Task requirements: Beginning with the first line below, please repeat the material exactly, ending with the line that includes "Calculations on a (010)-oriented surface of Ca2RhGeSn".
╭─ Input for this task
Calculations on a Ti_{V} center in VNi2Si3 [No. 115] (substituted fraction x = 1/4) with optB88-vdW yield a DOS within ~0.4 eV of EF of 0.561 states/eV per atom.

Calculations on a slab cut parallel to the (110) plane of CaP3 (thickness ≈ 11 Å, Sb substituted for the outermost P) with DFT (r2SCAN) yield a DOS within ~0.2 eV of EF of 0.463 states/eV per atom.

Calculations on ordered Hf0.5Zr0.25Ti0.25N [No. 156] with DFT-PBEsol yield a DOS within ~0.2 eV of EF of 0.281 states/eV per atom, a shear modulus (VRH average) of 159.8 GPa, a VRH Young's modulus of 401.2 GPa, an elastic constant C11 of 529.6 GPa, an elastic constant C12 of 151.4 GPa and an elastic constant C13 of 130.3 GPa.

Calculations on a (010)-oriented surface of Ca2RhGeSn [No. 12] (6.6-Å-thick slab) with hybrid DFT (HSE06) (remark: doubtful: it includes the strain energy of another functional's geometry) yield a surface formation energy of 1.05 J m-2.

With DFT (r2SCAN), we obtain for a (010)-oriented surface of TiRu3Al2 [No. 65] (6.3-Å-thick slab) a DOS within ~0.2 eV of EF of 0.779 states/eV per atom.

With DFT (LDA), we obtain for a Ga_{V} center in VSnS2Se2 [No. 164] (substituted fraction x = 1/4) a DOS within ~0.4 eV of EF of 0.397 states/eV per atom, a total magnetic moment per cell of 0.000 Bohr magnetons and a maximum local spin moment of 0.000 Bohr magnetons.

Calculations on a (110)-oriented surface of Sr2PdAg [No. 123] (7.9-Å-thick slab) with DFT (r2SCAN) yield a ⟨dNN⟩ of 3.176 angstrom, a film thickness (nucleus to nucleus) of 5.459 angstrom and a shortest nearest-neighbor distance of 3.030 angstrom.

Calculations on SrHfP2 [No. 160] with DFT-PBEsol yield a DOS within ~0.2 eV of EF of 0.190 states/eV per atom, an average electron speed at the Fermi level of 5.213 10⁵ m/s, a shear modulus (VRH average) of 46.19 GPa, a VRH Young's modulus of 116.5 GPa, an elastic constant C11 of 128.6 GPa and an elastic constant C12 of 50.82 GPa.

With DFT (r2SCAN), we obtain for CoCu [No. 156] a DOS within ~0.4 eV of EF of 0.562 states/eV per atom, a spin polarisation near the Fermi level of -51.44 % and a maximum local spin moment of 1.933 Bohr magnetons.

With SG4, we obtain for a (001)-oriented surface of ZrBi [No. 129] (6.3-Å-thick slab) a DOS within ~0.2 eV of EF of 0.743 states/eV per atom.

With DFT (LDA), we obtain for a (010)-oriented surface of La2AlSi [No. 38] (11.2-Å-thick slab) a workfunction of 3.21 eV.

With GW (G₀W₀@r²SCAN), we obtain for a Vac_{O}^× center (site 2 of 3) in V2O5 [No. 43] (supercell of 28 atoms) a theoretical gap between the highest occupied and lowest unoccupied levels of 3.100 eV.

With SCAN+rVV10, we obtain for a Fe_{Ir} center in IrPt2 [No. 164] (substituted fraction x = 1/9) a DOS within ~0.4 eV of EF of 1.206 states/eV per atom, a spin polarisation near the Fermi level of 1.36 %, a total magnetic moment per cell of 4.755 Bohr magnetons and a maximum local spin moment of 3.462 Bohr magnetons.

Calculations on a (010)-oriented surface of Cs2Tl3Cl5 [No. 12] (9.1-Å-thick slab) with DFT (r2SCAN) yield a surface formation energy of 0.13 J m-2.

Calculations on a V_{As}^× center (site 1 of 2) in K2As3 [No. 69] (supercell of 30 atoms) with hybrid DFT (HSE06) (remark: doubtful) yield a theoretical widest gap in the density of states around EF of 0.378 eV.

Calculations on an As_{i}^× center in ordered In0.8Ga0.2As0.6Sb0.4 [No. 8] (30-atom supercell, referenced to the pure elements) with r²SCAN+D3(BJ)-ATM (remark: doubtful: it includes the strain energy of another functional's geometry) yield a defect formation enthalpy ΔHf of 2.57 eV.

With DFT (r2SCAN), we obtain for ThMn12-type Be12Ti an a of 7.336 angstrom and a c lattice constant of 4.139 angstrom. As measured, it has a = 7.35, c = 4.19 Å (powder diffraction).

Calculations on Cl substituting for O (site 2 of 2) in ReO2F3 [P21/c] (1 in 16) with PBEsol0 (remark: doubtful: the result may have an error that comes from the set-up or the analysis) yield a maximum local spin moment of 0.432 Bohr magnetons.

Calculations on ordered Cd0.5Zn0.5Se0.75Te0.25 [No. 6] with hybrid DFT (HSE06) (remark: doubtful: it includes the strain energy of another functional's geometry) yield a formation energy of -0.75 eV per atom.

With r²SCAN+SOC, we obtain for a (101)-oriented surface of AuAg4 [No. 139] (8.5-Å-thick slab) a workfunction of 4.25 eV.

With rMS-RPBEl, we obtain for a V_{In}^× center in MnCo4In [No. 216] (supercell of 24 atoms) a DOS within ~0.4 eV of EF of 0.919 states/eV per atom, a spin polarisation near the Fermi level of -58.83 % and a maximum local spin moment of 3.787 Bohr magnetons.

With rev-vdW-DF2, we obtain for a (110)-oriented surface of Ta4Mo5 [No. 139] (20.3-Å-thick slab) (remark: doubtful: it includes the strain energy of another functional's geometry) a surface formation energy of 2.98 J m-2.

Calculations on a Lu_{Y} center in Y2Pt3AlSi4 [No. 115] (substituted fraction x = 1/8) with DFT (r2SCAN) yield a DOS within ~0.4 eV of EF of 0.253 states/eV per atom.

Calculations on a (110)-oriented surface of Ca2Mg3Y [No. 123] (8.1-Å-thick slab) with HISS (remark: doubtful: it includes the strain energy of another functional's geometry) yield a surface formation energy of 0.74 J m-2.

Task: estimate the r2SCAN meta-GGA result for LaCu₂Sn (P6₃/mmc).
Answer: La 5d electron count per atom (filled states) 2.4, EF-referenced center of mass of the occupied La 5d partial DOS -2.03 eV, La 4f electron count per atom (filled states) 0.2, EF-referenced center of mass of the occupied La 4f partial DOS -1.69 eV, Cu 3d electron count per atom (filled states) 9.7 and EF-referenced center of mass of the occupied Cu 3d partial DOS -2.94 eV

Task: estimate the r2SCAN meta-GGA result for ZrCoCuIn (F4̄3m).
Answer: Zr 4d electron count per atom (filled states) 3.3, EF-referenced center of mass of the occupied Zr 4d partial DOS -2.48 eV, Co 3d electron count per atom (filled states) 7.8, EF-referenced center of mass of the occupied Co 3d partial DOS -2.39 eV, Cu 3d electron count per atom (filled states) 9.7 and EF-referenced center of mass of the occupied Cu 3d partial DOS -3.62 eV

Task: estimate the r2SCAN meta-GGA result for SrCaCuGa (Amm2).
Answer: Cu 3d electron count per atom (filled states) 9.8, EF-referenced center of mass of the occupied Cu 3d partial DOS -3.03 eV, Ga 4s electron count per atom (filled states) 1.6, EF-referenced center of mass of the occupied Ga 4s partial DOS -6.08 eV, Ga 4p electron count per atom (filled states) 3.4 and EF-referenced center of mass of the occupied Ga 4p partial DOS -1.57 eV

Task: estimate the r2SCAN meta-GGA result for CaNi2SiP (P4/nmm).
Answer: Ni 3d electron count per atom (filled states) 8.9, EF-referenced center of mass of the occupied Ni 3d partial DOS -2.33 eV, Si 3p electron count per atom (filled states) 3.2, EF-referenced center of mass of the occupied Si 3p partial DOS -3.86 eV, P 3p electron count per atom (filled states) 4.2 and EF-referenced center of mass of the occupied P 3p partial DOS -4.26 eV

Task: estimate the r2SCAN meta-GGA result for VRuRhAl (F4̄3m).
Answer: Al 3p electron count per atom (filled states) 2.2 and EF-referenced center of mass of the occupied Al 3p partial DOS -4.18 eV

Task: estimate the r2SCAN meta-GGA result for La₃Ni₁₃B₂ (P6/mmm).
Answer: B 2p electron count per atom (filled states) 2.7 and EF-referenced center of mass of the occupied B 2p partial DOS -4.32 eV

Task: estimate the r2SCAN meta-GGA result for Sb₃O₄F (P2₁/c).
Answer: Sb 5s electron count per atom (filled states) 1.5, occupied Sb 5s band center relative to the valence band maximum -6.01 eV, Sb 5p electron count per atom (filled states) 1.5, occupied Sb 5p band center relative to the valence band maximum -3.51 eV, O 2p electron count per atom (filled states) 5.0 and occupied O 2p band center relative to the valence band maximum -3.19 eV

Q: What does r2SCAN meta-GGA give for Y₂Au₂Sn (P4₂/mnm)?
A: The Y 4d electron count per atom (filled states) is 2.1, the EF-referenced center of mass of the occupied Y 4d partial DOS is -2.76 eV, the Au 5d electron count per atom (filled states) is 9.6, the EF-referenced center of mass of the occupied Au 5d partial DOS is -5.28 eV, the Sn 5s electron count per atom (filled states) is 1.5 and the EF-referenced center of mass of the occupied Sn 5s partial DOS is -7.48 eV.

Q: What does r2SCAN meta-GGA give for KCuCoSe₃ (P2₁/m)?
A: The K 3p electron count per atom (filled states) is 6.0, the EF-referenced center of mass of the occupied K 3p partial DOS is -14.38 eV, the Cu 3d electron count per atom (filled states) is 9.6, the EF-referenced center of mass of the occupied Cu 3d partial DOS is -2.64 eV, the Co 3d electron count per atom (filled states) is 7.7 and the EF-referenced center of mass of the occupied Co 3d partial DOS is -1.64 eV.

Q: What does r2SCAN meta-GGA give for CuAuBe₄ (F4̄3m)?
A: The Cu 3d electron count per atom (filled states) is 9.7, the EF-referenced center of mass of the occupied Cu 3d partial DOS is -3.48 eV, the Au 5d electron count per atom (filled states) is 9.4 and the EF-referenced center of mass of the occupied Au 5d partial DOS is -6.23 eV.

Task: estimate the r2SCAN meta-GGA result for Er₂Rh₃Ge (R3̄m).
Answer: Ge 4p electron count per atom (filled states) 2.8 and EF-referenced center of mass of the occupied Ge 4p partial DOS -3.95 eV

Task: estimate the r2SCAN+rVV10 result for Y2OTe2 (Ibam).
Answer: Y 4d electron count per atom (filled states) 1.6, occupied Y 4d band center relative to the valence band maximum -3.69 eV, O 2p electron count per atom (filled states) 4.9, occupied O 2p band center relative to the valence band maximum -4.76 eV, Te 5s electron count per atom (filled states) 1.7 and occupied Te 5s band center relative to the valence band maximum -10.94 eV

Task: estimate the r2SCAN+U result for NiMoO₄·H₂O (C2/c).
Answer: Ni 3d electron count per atom (filled states) 8.2, occupied Ni 3d band center relative to the valence band maximum -2.46 eV, Mo 4d electron count per atom (filled states) 3.4, occupied Mo 4d band center relative to the valence band maximum -4.06 eV, O 2p electron count per atom (filled states) 4.9 and occupied O 2p band center relative to the valence band maximum -2.96 eV

Task: estimate the r2SCAN+rVV10 result for GeNTe (Cm).
Answer: Te 5s electron count per atom (filled states) 1.8, occupied Te 5s band center relative to the valence band maximum -11.09 eV, Te 5p electron count per atom (filled states) 4.0 and occupied Te 5p band center relative to the valence band maximum -2.75 eV

Q: What does r2SCAN+U give for MgCr₃(SO₄)₃(SeO₄)₃ (P1)?
A: The O 2p electron count per atom (filled states) is 4.9 and the occupied O 2p band center relative to the valence band maximum is -3.22 eV.

Q: What does r2SCAN meta-GGA give for SmAgPb (P6₃mc)?
A: The Sm 5d electron count per atom (filled states) is 2.1, the EF-referenced center of mass of the occupied Sm 5d partial DOS is -2.34 eV, the Ag 4d electron count per atom (filled states) is 9.7, the EF-referenced center of mass of the occupied Ag 4d partial DOS is -5.39 eV, the Pb 6s electron count per atom (filled states) is 1.5 and the EF-referenced center of mass of the occupied Pb 6s partial DOS is -9.28 eV.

{"formula": "tetragonal MgCd3Se4 (magnesium cadmium selenide)", "sg": "I-42m", "case": "temperature: 300", "xc": "Boltzmann equation in r2SCAN+rVV10", "isotropic average of the lattice thermal conductivity tensor at 300 K (Boltzmann transport, r2SCAN meta-GGA) [W/(m·K)]": 4.40, "worst-direction phonon thermal conductivity k_ph at 300 K (Boltzmann transport, r2SCAN) [W/(m·K)]": 4.28, "ratio of maximum to minimum directional lattice thermal conductivity at 300 K from the Boltzmann transport equation with the r2SCAN functional": 1.04, "average frequency-normalised phonon broadening at 300 K from r2SCAN including dispersion interactions [%]": 1.9, "proportion of κ_lat due to interband phonon tunnelling at 300 K (r2SCAN with vdW interactions) [%]": 2.26}
{"formula": "YCuTe2", "sg": "P2/m", "xc": "AMSET without the carriers' screening of phonons (r2SCAN's bands fitted to HSE06's, with spin-orbit coupling)", "relative contribution of polar optical phonons to electron scattering in the pure crystal at 600 K [%]": 98, "ratio of the maximum n-type power factor along the best axis to the worst-axis power factor at the same carrier concentration (AMSET, 600 K)": 6.9, "n-type PF_max at 600 K (AMSET, best axis) [μW/(cm K²)]": 11.9, "electrical conductivity at an electron concentration of 10¹⁹ cm⁻³ and 600 K (AMSET) [S/cm]": 62, "AMSET-calculated mobility at 600 K for an electron concentration of 10¹⁹ cm⁻³ [cm2/V·s]": 39}
{"formula": "rhombohedral Mg3WO6 (magnesium tungsten oxide)", "sg": "R-3", "case": "temperature: 300, grain: 20, mass of: Mg, mass: 54.9", "xc": "Boltzmann equation in r2SCAN+U, with Mg's mass set to 54.9", "orientation-averaged phonon thermal conductivity at 300 K from the Boltzmann transport equation using r²SCAN+U and a modified mass for one element [W/(m·K)]": 3.17, "maximum directional κ_lat at T = 300 K from the phonon BTE with r²SCAN+U force constants and an artificial mass for one element [W/(m·K)]": 3.30, "r2SCAN+U BTE phonon thermal conductivity κ_ph in the direction of poorest heat conduction at 300 K, with one element's atomic mass changed [W/(m·K)]": 2.90, "lattice thermal conductivity anisotropy ratio κ_max/κ_min at 300 K (BTE, r2SCAN+U, one element's mass changed)": 1.14, "average isotopically pure lattice thermal conductivity at 300 K (BTE, r2SCAN+U, atomic mass of one element modified) [W/(m·K)]": 3.18, "mean phonon Γ/ω at 300 K (r2SCAN+U BTE, atomic mass of one species altered) [%]": 4.13}
{"formula": "rhombohedral Ba3ZnO4 (barium zinc oxide)", "sg": "R-3c", "case": "(01-15)-oriented surface", "xc": "r2SCAN", "remark": "perhaps lowered by a distortion", "surface energy γ [J/m2]": 0.70}
{"formula": "triclinic Sr3Ga4O9 (strontium gallium oxide)", "sg": "P-1", "xc": "r2SCAN+rVV10", "calculated bandgap energy [eV]": 3.47}
{"formula": "trigonal MnHfCl6 (manganese hafnium chloride)", "sg": "P-31c", "xc": "Boltzmann equation in r2SCAN+U+rVV10", "relative contribution of phonon coherences to the lattice thermal conductivity at 300 K (BTE, r2SCAN+U) [%]": 9.90, "average phonon linewidth-to-frequency ratio at 300 K from r2SCAN+U+vdW [%]": 3.6}
{"formula": "tetragonal CaAgGa6 intermetallic", "sg": "P4/mmm", "case": "(111)-oriented surface", "xc": "r2SCAN", "surface energy γ [J/m2]": 0.77}
{"formula": "D023-ZrGa3", "xc": "LDA", "average volume per atom [Å³/atom]": 16.2}
{"formula": "trigonal Mg4As2O9", "sg": "P-3c1", "xc": "HSE06", "calculated bandgap energy [eV]": 5.55}
{"formula": "Sr2Zr7O16", "sg": "R-3", "case": "temperature: 300", "xc": "HSE06", "HSE06 lattice thermal conductivity κ_lat in the c direction at 300 K from the phonon Boltzmann equation [W/(m·K)]": 6.40}
{"formula": "monoclinic ScAg5 intermetallic", "sg": "C2/m", "case": "spin-orbit: if heavy", "xc": "r2SCAN with the coupling to phonons", "linear specific heat coefficient γ_el (r2SCAN, incl. any SOC correction) [mJ/(mol K²)]": 10.42}
{"formula": "monoclinic TmCuMo2O8 (thulium copper molybdenum oxide)", "sg": "C2/c", "xc": "r2SCAN", "K_0 [GPa]": 139}
{"formula": "Ba2Ca(BO3)2", "sg": "C2/m", "xc": "r2SCAN", "E_f [eV/atom]": -3.10}
{"formula": "CdIn2Se2S2", "sg": "P-42m", "xc": "r2SCAN+rVV10", "E_f [eV/atom]": -0.73}
{"formula": "Mg6MnO8", "sg": "Fm-3m", "xc": "r2SCAN+U", "remark": "without scattering by spins", "r2SCAN+U phonon thermal conductivity in the a direction at 300 K from Boltzmann transport theory [W/(m·K)]": 16.91, "b-axis κ_L at 300 K from the phonon BTE with r2SCAN+U [W/(m·K)]": 16.91, "r²SCAN+U Boltzmann transport lattice thermal conductivity κ_lat along [001] at 300 K [W/(m·K)]": 16.91, "phonon thermal conductivity κ_ph in the direction where it is highest, from the Boltzmann equation with r2SCAN+U at 300 K [W/(m·K)]": 16.91, "orientation-averaged κ_ph at 300 K with all elements monoisotopic (Boltzmann transport, r2SCAN with a Hubbard U correction) [W/(m·K)]": 17.41}
{"formula": "orthorhombic MgPt2Ge (magnesium platinum germanide)", "sg": "Cmcm", "xc": "r2SCAN+rVV10", "ħω_p,a [eV]": 5.93, "b-axis plasma frequency [eV]": 3.73, "unscreened plasma frequency along c [eV]": 5.14, "highest Drude plasma frequency along any direction [eV]": 5.93}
╰─
Task response:
Calculations on a Ti_{V} center in VNi2Si3 [No. 115] (substituted fraction x = 1/4) with optB88-vdW yield a DOS within ~0.4 eV of EF of 0.561 states/eV per atom.

Calculations on a slab cut parallel to the (110) plane of CaP3 (thickness ≈ 11 Å, Sb substituted for the outermost P) with DFT (r2SCAN) yield a DOS within ~0.2 eV of EF of 0.463 states/eV per atom.

Calculations on ordered Hf0.5Zr0.25Ti0.25N [No. 156] with DFT-PBEsol yield a DOS within ~0.2 eV of EF of 0.281 states/eV per atom, a shear modulus (VRH average) of 159.8 GPa, a VRH Young's modulus of 401.2 GPa, an elastic constant C11 of 529.6 GPa, an elastic constant C12 of 151.4 GPa and an elastic constant C13 of 130.3 GPa.

Calculations on a (010)-oriented surface of Ca2RhGeSn [No. 12] (6.6-Å-thick slab) with hybrid DFT (HSE06) (remark: doubtful: it includes the strain energy of another functional's geometry) yield a surface formation energy of 1.05 J m-2.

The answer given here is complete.